◆ **Exercise requirements**
Does each of these statements agree with the email about free cma pages below? For each, answer yes or no and quote the words of the email that decide it. (a) The developer of the patch is Tomasz Stanislawski. (b) Ritesh Harjani claims to be an expert on the matter. (c) Commit 026b08147923142e925a7d0aaa39038055ae0156 is dated June 2014.

2014-06-02 04:07:51

by Ritesh Harjani

[permalink] [raw]
Subject: Re: [PATCH v2 3/3] CMA: always treat free cma pages as non-free on watermark checking

Hi Joonsoo,

CC'ing the developer of the patch (Tomasz Stanislawski)


On Fri, May 30, 2014 at 8:16 PM, Joonsoo Kim <[email protected]> wrote:
> 2014-05-30 19:40 GMT+09:00 Ritesh Harjani <[email protected]>:
>> Hi Joonsoo,
>>
>> I think you will be loosing the benefit of below patch with your changes.
>> I am no expert here so please bear with me. I tried explaining in the
>> inline comments, let me know if I am wrong.
>>
>> commit 026b08147923142e925a7d0aaa39038055ae0156
>> Author: Tomasz Stanislawski <[email protected]>
>> Date: Wed Jun 12 14:05:02 2013 -0700
>
> Hello, Ritesh.

◆ **Dataset**
| crystal | space group | theory | remark | highest Γ-point phonon frequency [cm⁻¹] |
|---|---|---|---|---|
| Ga$_{2}$InS$_{6}$Sc | R3 | SevenNet-0 (machine-learned potential) | without LO-TO splitting | 318 |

Simulation summary

AgCoCuSn in Pmmm, no. 47 / r2SCAN / average volume per atom 14.8 Å3/atom
monoclinic TaTe<sub>2</sub> in C2/m, no. 12, 4.5 GPa / r2SCAN+D3(BJ) / average volume per atom 24.3 Å3/atom; vs experimental value: TaTe2 (C2/m) at ambient pressure: volume = 26.32 Å³/atom (diffraction)
ordered Cu<sub>2</sub>GeSe<sub>1.5</sub>S<sub>1.5</sub> in Pmm2, no. 25, Pmm2-ordered, unlike-pair fraction 56% / PBEsol / average volume per atom 19.7 Å3/atom
IrMoNi in P2<sub>1</sub>/m, no. 11 / r2SCAN+rVV10 / average volume per atom 13.3 Å3/atom
Co<sub>7</sub>Fe in Fm-3m, no. 225, under biaxial strain of +2% in the (001) plane / MEAM (force field) / average volume per atom 11.4 Å3/atom
Cs4KCuO2Se in P4/mmm / PBEsol / average volume per atom 33.4 Å3/atom
Rh3ReAs4 in Pm, +1% biaxial strain in the (001) plane / r2SCAN / average volume per atom 15.8 Å3/atom
H<sub>7</sub>SrTa in P2<sub>1</sub>/m, no. 11, 3 GPa / HSE06 / average volume per atom 9.4 Å3/atom
MgHCl in P63/mmc / PBEsol / average volume per atom 19.6 Å3/atom
FeLuMn<sub>6</sub>O<sub>12</sub> in C2/m, no. 12 / PBE+U / average volume per atom 10.5 Å3/atom
Li<sub>2</sub>LuNaP<sub>2</sub> in P-3m1, no. 164 / r2SCANh / average volume per atom 17.1 Å3/atom
cubic BaFeO<sub>3</sub> / PBEsol / average volume per atom 11.8 Å3/atom; vs experimental value: BaFeO3 (R3m): volume = 13.08 Å³/atom (293 K, diffraction)
CoNi<sub>4</sub>PdPt<sub>2</sub>Si<sub>4</sub> in Amm2, no. 38, under biaxial strain of +0.5% in the (001) plane / PBEsol / average volume per atom 12.2 Å3/atom
Y3Sc2SiTe5 in C2/m / r2SCAN / average volume per atom 29.7 Å3/atom
GeSi<sub>4</sub>Sn in P3m1, no. 156 / LDA / average volume per atom 21.9 Å3/atom
Hf<sub>3</sub>PtSe<sub>8</sub> in P1, no. 1, ordered P1 structure / PET-OMAD-S+D3(BJ) (machine-learned potential) / average volume per atom 21.6 Å3/atom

◆ **Written response**
(a) Yes: "the developer of the patch (Tomasz Stanislawski)"
(b) No: "I am no expert here"
(c) No: "Date: Wed Jun 12 14:05:02 2013 -0700"